▶ **WORK INSTRUCTIONS**
Answer these questions from the text on attribute properties and commands:
(a) What does the property "writable" mean for an attribute?
(b) Which attribute is named as a notable one that stores mapping trees?
(c) What happens to the undo/redo stacks when the load command is run?

#### DOCUMENT SEGMENT ####

Attribute Meta-Properties

Each attribute may carry the following properties:

Property	Meaning
virtual	Value is computed via getter/setter callbacks and is not stored directly.
exposed	Attribute is user-visible in GUI/property views.
writable	Attribute is modifiable by user operations.

Hierarchical attribute paths (dict-valued attributes)

Many attributes are scalars, but some attributes store mapping trees (notably pin).

For those attributes the CCP SHALL support multi-segment paths:

• set <objectRef>.<attr.path> <value>

• get <objectRef>.<attr.path>

Where <objectRef> is the first dotted segment (as resolved by the controller’s path/reference rules), and <attr.path> is the remainder joined with ..

Path parsing uses the escaping rules documented in attribute_path_semantics.rst (\\., \\\\).

lsattr lists flattened rows for dict-valued attributes, for example pin.in.direction, pin.out.y.

Top-Level Command Set

Command	Purpose	Canonical syntax	Result
(empty line)	No operation	(blank line)	No effect
ls	List children/entries in current context	ls	Text output
lsattr	List attributes in current context	lsattr	Text output
cd	Change active context/folder	cd <path>	Active context updated
new	Create a new object/element	new <type> <args...> [kw=value ...]	New object reference
select	Set current selection	select <ref...>, select -p …, select -m …, or select (clear)	Selection updated
set	Set attribute(s) on a target	set … / set @selection … / set -p @selection …	Attribute updated
get	Read attribute(s) from a target	get <target>	Value output
print	Print optional type-specific information for a target object	print <ref> or print	Human-readable informational output
del	Delete or move to trash (see semantics below)	del <ref...> or del @selected	Object(s) moved to trash or permanently removed
mv	Reparent an object under another container	mv <ref> <destContainerPath>	Object moved; variable registry updated when crossing the trash subtree
cp	Copy parameter payload between calibration-parameter nodes (parameters / DuckDB)	cp cal_param <sourceRef> <destRef>	Destination CAL_PARAM updated from source; one-line status (for example ok <ref> -> <ref>)
undo	Step backward in controller edit history	undo or undo <n>	Prior state restored (see history rules)
redo	Step forward after undo	redo or redo <n>	Undone change reapplied
load	Load a model from a command stack/script	load "<scriptPath>" [into=<path>] [idPolicy=remap|keep]	Model elements created/updated; undo/redo stacks cleared

Object Referencing

<ref> resolution precedence (recommended):

1. Global stable reference: a single token of the form <name>@<uuid> (no /) resolves to the model object with that UUID anywhere in the tree (required so undo/redo can replay mv lines after objects moved under trash).

#### DATA BELOW ####

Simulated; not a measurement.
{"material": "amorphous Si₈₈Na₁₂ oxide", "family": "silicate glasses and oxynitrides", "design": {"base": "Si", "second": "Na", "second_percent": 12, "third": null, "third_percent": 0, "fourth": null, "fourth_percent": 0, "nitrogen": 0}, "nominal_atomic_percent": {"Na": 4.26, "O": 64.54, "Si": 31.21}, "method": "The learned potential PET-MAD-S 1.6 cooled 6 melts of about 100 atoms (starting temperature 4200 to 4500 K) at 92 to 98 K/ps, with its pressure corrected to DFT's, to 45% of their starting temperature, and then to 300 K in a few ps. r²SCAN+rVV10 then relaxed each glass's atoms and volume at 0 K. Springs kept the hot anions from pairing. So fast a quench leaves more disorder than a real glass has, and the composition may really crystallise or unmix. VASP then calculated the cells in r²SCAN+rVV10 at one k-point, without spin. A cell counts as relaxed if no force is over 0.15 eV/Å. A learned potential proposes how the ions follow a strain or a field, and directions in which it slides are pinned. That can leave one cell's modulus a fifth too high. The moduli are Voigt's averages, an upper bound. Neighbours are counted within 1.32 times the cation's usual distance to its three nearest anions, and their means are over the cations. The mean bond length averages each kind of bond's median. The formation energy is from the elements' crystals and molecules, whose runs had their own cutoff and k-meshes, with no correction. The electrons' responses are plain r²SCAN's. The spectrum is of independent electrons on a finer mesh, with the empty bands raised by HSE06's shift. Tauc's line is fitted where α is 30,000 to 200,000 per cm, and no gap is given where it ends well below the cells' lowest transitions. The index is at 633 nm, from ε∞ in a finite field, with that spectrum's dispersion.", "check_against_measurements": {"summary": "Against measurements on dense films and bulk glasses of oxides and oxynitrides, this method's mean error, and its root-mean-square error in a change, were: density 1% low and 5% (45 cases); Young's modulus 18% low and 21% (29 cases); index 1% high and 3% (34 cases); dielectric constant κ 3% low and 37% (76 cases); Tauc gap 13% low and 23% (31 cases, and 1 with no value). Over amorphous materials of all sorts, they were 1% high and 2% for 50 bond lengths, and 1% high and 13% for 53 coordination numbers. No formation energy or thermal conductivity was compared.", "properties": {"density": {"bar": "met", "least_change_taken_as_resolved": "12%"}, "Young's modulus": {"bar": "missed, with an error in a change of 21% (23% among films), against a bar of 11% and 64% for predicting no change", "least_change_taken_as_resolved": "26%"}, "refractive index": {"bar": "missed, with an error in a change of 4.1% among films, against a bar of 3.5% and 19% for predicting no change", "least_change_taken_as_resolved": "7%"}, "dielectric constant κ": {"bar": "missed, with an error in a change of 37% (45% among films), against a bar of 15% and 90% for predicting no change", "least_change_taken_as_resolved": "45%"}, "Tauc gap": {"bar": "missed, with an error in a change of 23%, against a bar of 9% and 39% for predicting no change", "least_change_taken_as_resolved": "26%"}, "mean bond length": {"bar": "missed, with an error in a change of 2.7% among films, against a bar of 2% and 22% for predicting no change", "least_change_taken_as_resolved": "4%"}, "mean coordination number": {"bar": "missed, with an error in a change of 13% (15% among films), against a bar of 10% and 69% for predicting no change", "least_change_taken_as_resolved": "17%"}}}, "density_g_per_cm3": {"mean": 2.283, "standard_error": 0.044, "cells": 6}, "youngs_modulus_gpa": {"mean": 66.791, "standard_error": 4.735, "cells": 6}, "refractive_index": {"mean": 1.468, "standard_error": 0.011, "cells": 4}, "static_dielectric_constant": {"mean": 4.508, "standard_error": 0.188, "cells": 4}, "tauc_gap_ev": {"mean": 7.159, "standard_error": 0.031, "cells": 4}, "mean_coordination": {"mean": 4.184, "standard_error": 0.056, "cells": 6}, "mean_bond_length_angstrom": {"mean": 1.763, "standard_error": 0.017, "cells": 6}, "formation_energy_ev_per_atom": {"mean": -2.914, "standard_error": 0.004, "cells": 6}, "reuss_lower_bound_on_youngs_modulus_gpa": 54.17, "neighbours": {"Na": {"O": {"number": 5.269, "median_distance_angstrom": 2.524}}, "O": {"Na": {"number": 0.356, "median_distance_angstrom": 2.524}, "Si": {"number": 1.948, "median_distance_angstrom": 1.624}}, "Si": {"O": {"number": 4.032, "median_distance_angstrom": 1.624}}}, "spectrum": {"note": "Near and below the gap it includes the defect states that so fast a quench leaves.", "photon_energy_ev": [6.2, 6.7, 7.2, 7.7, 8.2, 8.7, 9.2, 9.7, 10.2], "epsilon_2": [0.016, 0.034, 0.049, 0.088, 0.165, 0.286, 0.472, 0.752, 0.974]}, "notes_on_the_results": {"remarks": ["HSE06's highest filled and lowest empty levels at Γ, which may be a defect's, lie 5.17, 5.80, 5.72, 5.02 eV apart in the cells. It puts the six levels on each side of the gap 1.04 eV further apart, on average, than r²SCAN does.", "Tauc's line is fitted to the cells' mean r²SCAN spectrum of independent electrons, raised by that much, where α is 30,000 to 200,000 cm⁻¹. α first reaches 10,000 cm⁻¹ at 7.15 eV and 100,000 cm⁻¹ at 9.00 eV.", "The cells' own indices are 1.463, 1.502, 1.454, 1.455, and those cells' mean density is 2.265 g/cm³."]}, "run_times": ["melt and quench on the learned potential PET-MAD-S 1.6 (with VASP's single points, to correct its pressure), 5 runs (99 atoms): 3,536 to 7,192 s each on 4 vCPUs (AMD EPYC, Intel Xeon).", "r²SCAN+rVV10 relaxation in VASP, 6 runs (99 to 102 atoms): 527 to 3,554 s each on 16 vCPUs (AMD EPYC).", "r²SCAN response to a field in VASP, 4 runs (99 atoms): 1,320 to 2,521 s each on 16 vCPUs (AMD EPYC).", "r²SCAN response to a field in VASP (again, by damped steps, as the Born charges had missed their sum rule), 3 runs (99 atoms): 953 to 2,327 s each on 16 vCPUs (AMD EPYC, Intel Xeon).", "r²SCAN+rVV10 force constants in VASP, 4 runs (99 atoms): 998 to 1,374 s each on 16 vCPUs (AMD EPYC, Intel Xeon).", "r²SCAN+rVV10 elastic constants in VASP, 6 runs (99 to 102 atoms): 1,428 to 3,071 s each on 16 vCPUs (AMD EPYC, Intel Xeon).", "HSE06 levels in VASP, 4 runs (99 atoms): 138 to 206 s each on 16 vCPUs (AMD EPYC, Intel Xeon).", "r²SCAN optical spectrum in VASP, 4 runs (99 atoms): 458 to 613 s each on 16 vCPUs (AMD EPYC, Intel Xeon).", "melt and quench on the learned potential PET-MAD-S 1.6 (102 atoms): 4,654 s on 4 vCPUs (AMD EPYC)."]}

####

▶ **SOLUTION TO THIS TASK**
(a) The attribute can be modified by user operations.
(b) pin
(c) They are cleared.